William Easterly is capable of being perfectly sensible [audio file]. And when he is, he's well worth listening too. Other days though you've just got to wonder.
From Trade Diversion we get this extract of his latest FT column.
What to do in a world of such unpredictability? There are some general principles and they do not require experts. Another Nobel laureate gave the crucial insight a long time ago – the answer is freedom for multitudinous individuals to figure out their own answers. Friedrich Hayek said: “Liberty is essential to leave room for the unforeseeable and unpredictable; we want it because we have learned to expect from it the opportunity of realising many of our aims. It is because every individual knows so little and ... because we rarely know which of us knows best that we trust the independent and competitive efforts of many to induce the emergence of what we shall want when we see it.”
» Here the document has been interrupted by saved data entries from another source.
{"formula": "H-covered Si(100)-p(2×1) with all dimers doubly occupied (one H per dimer Si)", "case": "C atom (in C7H10Ru; bonded to 3 H and C) of the adsorbed product of the step Si-H* + Ru(EtCp)(dmpd) → Si-Ru(EtCp)* + Hdmpd (dmpd = 2,4-dimethylpentadienyl), coverage 0.85 per nm²", "xc": "PBEsol ΔSCF on r2SCAN+rVV10 geometries", "remark": "its lab check passed, but had no case like this; the product may have lower forms", "C 1s XPS peak position on a binding-energy scale zeroed at the adsorbate-free surface's vacuum level and calibrated with one measured line [eV]": 289.63}
{"formula": "(101) face of alpha-cristobalite SiO2 carrying 4.9 hydroxyls per square nanometre as single silanols", "case": "C atom (in C12H34N4Zr; bonded to 3 H and C; C-C 1.53 Å; one of 3 alike) of reacted Zr(NEtMe)4 (turned into C12H34N4Zr (with H2 from the slab, on O)), coverage 0.61 per nm²", "xc": "HSE06 ΔSCF on r2SCAN+rVV10 geometries", "remark": "its lab check passed, but had no case like this; other products may be lower", "C 1s XPS peak position on a binding-energy scale zeroed at the adsorbate-free surface's vacuum level and calibrated with one measured line [eV]": 291.10}
{"formula": "clean (-111)-oriented monoclinic HfO2 surface", "case": "C atom (bonded to 3 H and Ga; C-Ga 1.96 Å) of intact adsorbed GaMe3, coverage 0.76 per nm²", "xc": "r2SCAN ΔSCF on r2SCAN+rVV10 geometries", "remark": "its lab check passed, but had no case like this", "C 1s XPS peak position on a binding-energy scale zeroed at the adsorbate-free surface's vacuum level and calibrated with one measured line [eV]": 288.36}
{"formula": "bare TiN(100)", "case": "C atom (bonded to H, O and C, and to Ti of the surface) of intact adsorbed benzaldehyde, coverage 0.86 per nm²", "xc": "r2SCAN ΔSCF on r2SCAN+rVV10 geometries", "remark": "its lab check passed, but had no case like this", "C 1s binding energy (referenced to the Fermi level, calibrated to one measured line) [eV]": 285.31}
{"formula": "clean RuAl(110)", "case": "C atom (bonded to H, C and N, and to Ru of the surface) of intact adsorbed pyridine, coverage 1.00 per nm²", "xc": "r2SCAN ΔSCF on r2SCAN+rVV10 geometries", "remark": "its lab check passed, but had no case like this", "C 1s binding energy (referenced to the Fermi level, calibrated to one measured line) [eV]": 284.92}
{"formula": "(2×2)-O_hcp/Ru(0001) at θ_O = 0.25", "case": "C atom (in CO; bonded to O, and to Ru of the surface) of reacted COS (split into CO (on Ru) and S (on Ru)), coverage 0.99 per nm²", "xc": "RPBE ΔSCF on r2SCAN+rVV10 geometries", "remark": "its lab check passed, but had no case like this; other products may be lower", "C 1s binding energy (referenced to the Fermi level, calibrated to one measured line) [eV]": 285.44}
{"formula": "Si0.5Ge0.5(100)-p(2×2) (clean, asymmetric-dimer model)", "case": "C atom (in C2H6N; bonded to 3 H and N; one of 2 alike) of reacted SiMe2(NMe2)2 (split into C4H12NSi (on Ge and Si) and C2H6N (on Si)), coverage 0.82 per nm²", "xc": "HSE06 ΔSCF on r2SCAN+rVV10 geometries", "remark": "its lab check passed, but had no case like this; one random arrangement of the alloy; other products may be lower", "C 1s XPS peak position on a binding-energy scale zeroed at the adsorbate-free surface's vacuum level and calibrated with one measured line [eV]": 290.33}
{"formula": "bare (110)-oriented molybdenum surface", "case": "C atom (bonded to 3 H and C) of intact adsorbed EtOH, coverage 0.89 per nm²", "xc": "RPBE ΔSCF on r2SCAN+rVV10 geometries", "C 1s binding energy (referenced to the Fermi level, calibrated to one measured line) [eV]": 285.65}
{"formula": "bare (110)-oriented tungsten surface", "case": "C atom (bonded to O and 2 C, and to 2 W of the surface) of intact adsorbed acetylacetone (enol), coverage 0.88 per nm²", "xc": "RPBE ΔSCF on r2SCAN+rVV10 geometries", "remark": "its lab check passed, but had no case like this", "C 1s binding energy (referenced to the Fermi level, calibrated to one measured line) [eV]": 286.26}
{"formula": "bare (111)-oriented copper surface", "case": "C atom (bonded to 2 H, C and S) of intact adsorbed BuSH, coverage 1.14 per nm²", "xc": "RPBE ΔSCF on r2SCAN+rVV10 geometries", "remark": "its lab check passed, but had no case like this", "C 1s binding energy (referenced to the Fermi level, calibrated to one measured line) [eV]": 285.32}
{"formula": "bare Co(0001)", "case": "C atom (in CH3Al; bonded to 3 H and Al) of reacted AlMe2Cl (split into CH3Al (on Co), CH3 (on Co) and Cl (on Co)), coverage 1.19 per nm²", "xc": "r2SCAN ΔSCF on r2SCAN+rVV10 geometries", "remark": "its lab check passed, but had no case like this; other products may be lower; the hole is probably overscreened in this small cell", "C 1s binding energy (referenced to the Fermi level, calibrated to one measured line) [eV]": 283.62}
{"formula": "clean α-Al2O3(0001) surface", "case": "C atom (bonded to H and 2 C) of intact adsorbed thiophene, coverage 0.73 per nm²", "xc": "PBEsol ΔSCF on r2SCAN+rVV10 geometries", "remark": "its lab check passed, but had no case like this", "C 1s XPS peak position on a binding-energy scale zeroed at the adsorbate-free surface's vacuum level and calibrated with one measured line [eV]": 290.58}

The evidence for this vision is not found in those baffling fluctuations of growth rates, it is in the levels of development attained in the long run. Confirming Hayek, systems that give more liberty to individuals – featuring both more economic and political freedoms – are associated with much less poverty. The evidence for this comes from both history (for example old, despotic, poor Europe compared with modern, free, rich Europe) and cross-country comparisons (for example South Korea compared with North Korea, former West Germany compared with East, New Zealand compared with Zimbabwe). This alternative paradigm has a much smaller role for experts, because experts cannot direct or impose freedom from the top down (or else it would not be freedom).
Yes, the same man who criticisies development experts and their grand plans has one of his own. Liberty - free markets and free politics. It's a nice ideal, particularly if you take freedom to include positive freedoms as well (in which case Hayek should be replaced by Sen). But ever so slightly simplistic, no? And comparing North and South Korea, Zimbabwe and New Zealand (which, by the way still clings to the sort of social democracy that Hayek hated)? That isn't evidence in any meaningful sense of the term. And when you do compare the evidence, it turns out that countries with smaller states (and hence freer markets) don't grow any faster than those with greater government involvement. Similarly, democracies suffer fewer famines and have better distributive outcomes, but the evidence to suggest that they grow faster is pretty week. South Korea, readers will remember, took off economically while a dictatorship and it's growth was state-led.